> [Task item]
Below are records; quote them exactly from the first line through the line that contains "GPa (298 K)".

[Saved entries]
================================

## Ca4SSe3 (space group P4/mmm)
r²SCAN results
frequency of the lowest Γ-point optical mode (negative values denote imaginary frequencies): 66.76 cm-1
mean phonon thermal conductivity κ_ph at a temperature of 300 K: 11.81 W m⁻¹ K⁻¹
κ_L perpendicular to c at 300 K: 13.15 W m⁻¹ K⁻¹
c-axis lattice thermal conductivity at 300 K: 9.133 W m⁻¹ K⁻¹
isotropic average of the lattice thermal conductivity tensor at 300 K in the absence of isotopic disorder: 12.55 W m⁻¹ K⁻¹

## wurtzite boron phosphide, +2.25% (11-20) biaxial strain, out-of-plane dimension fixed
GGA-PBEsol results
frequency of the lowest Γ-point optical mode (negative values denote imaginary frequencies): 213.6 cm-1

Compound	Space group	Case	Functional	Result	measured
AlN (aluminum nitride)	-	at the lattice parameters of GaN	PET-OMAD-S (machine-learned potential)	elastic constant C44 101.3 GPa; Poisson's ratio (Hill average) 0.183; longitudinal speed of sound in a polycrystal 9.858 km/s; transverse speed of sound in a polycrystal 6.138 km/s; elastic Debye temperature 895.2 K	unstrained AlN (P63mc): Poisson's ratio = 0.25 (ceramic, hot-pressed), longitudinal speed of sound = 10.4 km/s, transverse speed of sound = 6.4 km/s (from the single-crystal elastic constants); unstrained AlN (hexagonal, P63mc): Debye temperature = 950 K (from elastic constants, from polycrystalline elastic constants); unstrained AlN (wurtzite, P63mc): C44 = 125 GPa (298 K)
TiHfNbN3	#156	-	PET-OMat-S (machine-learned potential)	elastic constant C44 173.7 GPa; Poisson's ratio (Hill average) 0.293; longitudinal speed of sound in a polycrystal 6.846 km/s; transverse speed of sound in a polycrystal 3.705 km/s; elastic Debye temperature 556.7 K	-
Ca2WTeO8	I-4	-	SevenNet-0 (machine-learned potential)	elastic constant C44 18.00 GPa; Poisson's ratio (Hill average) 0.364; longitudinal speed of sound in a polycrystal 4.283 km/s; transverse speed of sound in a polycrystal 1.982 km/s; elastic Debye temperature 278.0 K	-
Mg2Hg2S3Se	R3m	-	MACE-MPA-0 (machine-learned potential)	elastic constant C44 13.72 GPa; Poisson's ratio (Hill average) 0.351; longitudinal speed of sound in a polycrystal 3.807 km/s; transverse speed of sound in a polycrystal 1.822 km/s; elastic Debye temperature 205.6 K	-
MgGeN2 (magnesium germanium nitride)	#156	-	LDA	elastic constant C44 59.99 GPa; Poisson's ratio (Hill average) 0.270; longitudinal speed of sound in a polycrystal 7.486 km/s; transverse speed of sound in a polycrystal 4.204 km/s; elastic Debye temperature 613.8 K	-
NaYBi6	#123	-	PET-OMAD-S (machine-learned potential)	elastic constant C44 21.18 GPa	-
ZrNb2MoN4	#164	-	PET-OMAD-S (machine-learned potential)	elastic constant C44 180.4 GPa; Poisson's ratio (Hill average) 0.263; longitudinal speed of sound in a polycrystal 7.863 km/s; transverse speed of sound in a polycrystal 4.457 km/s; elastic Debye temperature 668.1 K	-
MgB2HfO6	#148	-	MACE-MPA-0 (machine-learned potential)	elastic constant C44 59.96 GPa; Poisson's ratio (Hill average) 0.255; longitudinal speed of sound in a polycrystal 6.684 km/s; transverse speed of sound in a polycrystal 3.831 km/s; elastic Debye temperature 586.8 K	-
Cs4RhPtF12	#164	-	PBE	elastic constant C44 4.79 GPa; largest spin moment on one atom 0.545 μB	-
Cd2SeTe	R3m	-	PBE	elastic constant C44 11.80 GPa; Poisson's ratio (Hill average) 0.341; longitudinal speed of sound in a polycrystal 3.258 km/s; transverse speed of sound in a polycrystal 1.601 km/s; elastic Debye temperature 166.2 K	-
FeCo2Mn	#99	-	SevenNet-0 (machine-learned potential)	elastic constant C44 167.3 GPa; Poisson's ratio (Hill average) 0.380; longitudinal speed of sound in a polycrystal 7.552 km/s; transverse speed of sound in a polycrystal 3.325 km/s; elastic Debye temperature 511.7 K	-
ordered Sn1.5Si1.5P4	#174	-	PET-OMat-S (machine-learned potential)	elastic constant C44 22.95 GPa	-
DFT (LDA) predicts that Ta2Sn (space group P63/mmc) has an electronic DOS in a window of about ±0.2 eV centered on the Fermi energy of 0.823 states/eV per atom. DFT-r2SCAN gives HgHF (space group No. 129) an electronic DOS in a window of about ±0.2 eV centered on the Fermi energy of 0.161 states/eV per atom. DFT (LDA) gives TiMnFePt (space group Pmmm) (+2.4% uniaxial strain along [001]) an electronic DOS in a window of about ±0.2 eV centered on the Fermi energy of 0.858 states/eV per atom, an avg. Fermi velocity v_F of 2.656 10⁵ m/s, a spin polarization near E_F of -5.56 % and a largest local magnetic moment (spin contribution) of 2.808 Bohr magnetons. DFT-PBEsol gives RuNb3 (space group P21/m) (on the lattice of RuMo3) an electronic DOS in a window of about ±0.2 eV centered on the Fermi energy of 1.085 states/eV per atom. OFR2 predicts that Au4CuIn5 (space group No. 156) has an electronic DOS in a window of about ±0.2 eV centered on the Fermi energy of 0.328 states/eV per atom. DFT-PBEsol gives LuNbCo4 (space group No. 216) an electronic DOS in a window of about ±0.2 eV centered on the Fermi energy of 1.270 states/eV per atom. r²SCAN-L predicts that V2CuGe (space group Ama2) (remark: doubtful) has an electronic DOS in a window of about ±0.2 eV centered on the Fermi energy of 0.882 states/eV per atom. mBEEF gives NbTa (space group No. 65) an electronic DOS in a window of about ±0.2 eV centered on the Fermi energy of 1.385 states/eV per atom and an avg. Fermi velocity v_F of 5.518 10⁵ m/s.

================================

> [Written solution]
## Ca4SSe3 (space group P4/mmm)
r²SCAN results
frequency of the lowest Γ-point optical mode (negative values denote imaginary frequencies): 66.76 cm-1
mean phonon thermal conductivity κ_ph at a temperature of 300 K: 11.81 W m⁻¹ K⁻¹
κ_L perpendicular to c at 300 K: 13.15 W m⁻¹ K⁻¹
c-axis lattice thermal conductivity at 300 K: 9.133 W m⁻¹ K⁻¹
isotropic average of the lattice thermal conductivity tensor at 300 K in the absence of isotopic disorder: 12.55 W m⁻¹ K⁻¹

## wurtzite boron phosphide, +2.25% (11-20) biaxial strain, out-of-plane dimension fixed
GGA-PBEsol results
frequency of the lowest Γ-point optical mode (negative values denote imaginary frequencies): 213.6 cm-1

Compound	Space group	Case	Functional	Result	measured
AlN (aluminum nitride)	-	at the lattice parameters of GaN	PET-OMAD-S (machine-learned potential)	elastic constant C44 101.3 GPa; Poisson's ratio (Hill average) 0.183; longitudinal speed of sound in a polycrystal 9.858 km/s; transverse speed of sound in a polycrystal 6.138 km/s; elastic Debye temperature 895.2 K	unstrained AlN (P63mc): Poisson's ratio = 0.25 (ceramic, hot-pressed), longitudinal speed of sound = 10.4 km/s, transverse speed of sound = 6.4 km/s (from the single-crystal elastic constants); unstrained AlN (hexagonal, P63mc): Debye temperature = 950 K (from elastic constants, from polycrystalline elastic constants); unstrained AlN (wurtzite, P63mc): C44 = 125 GPa (298 K)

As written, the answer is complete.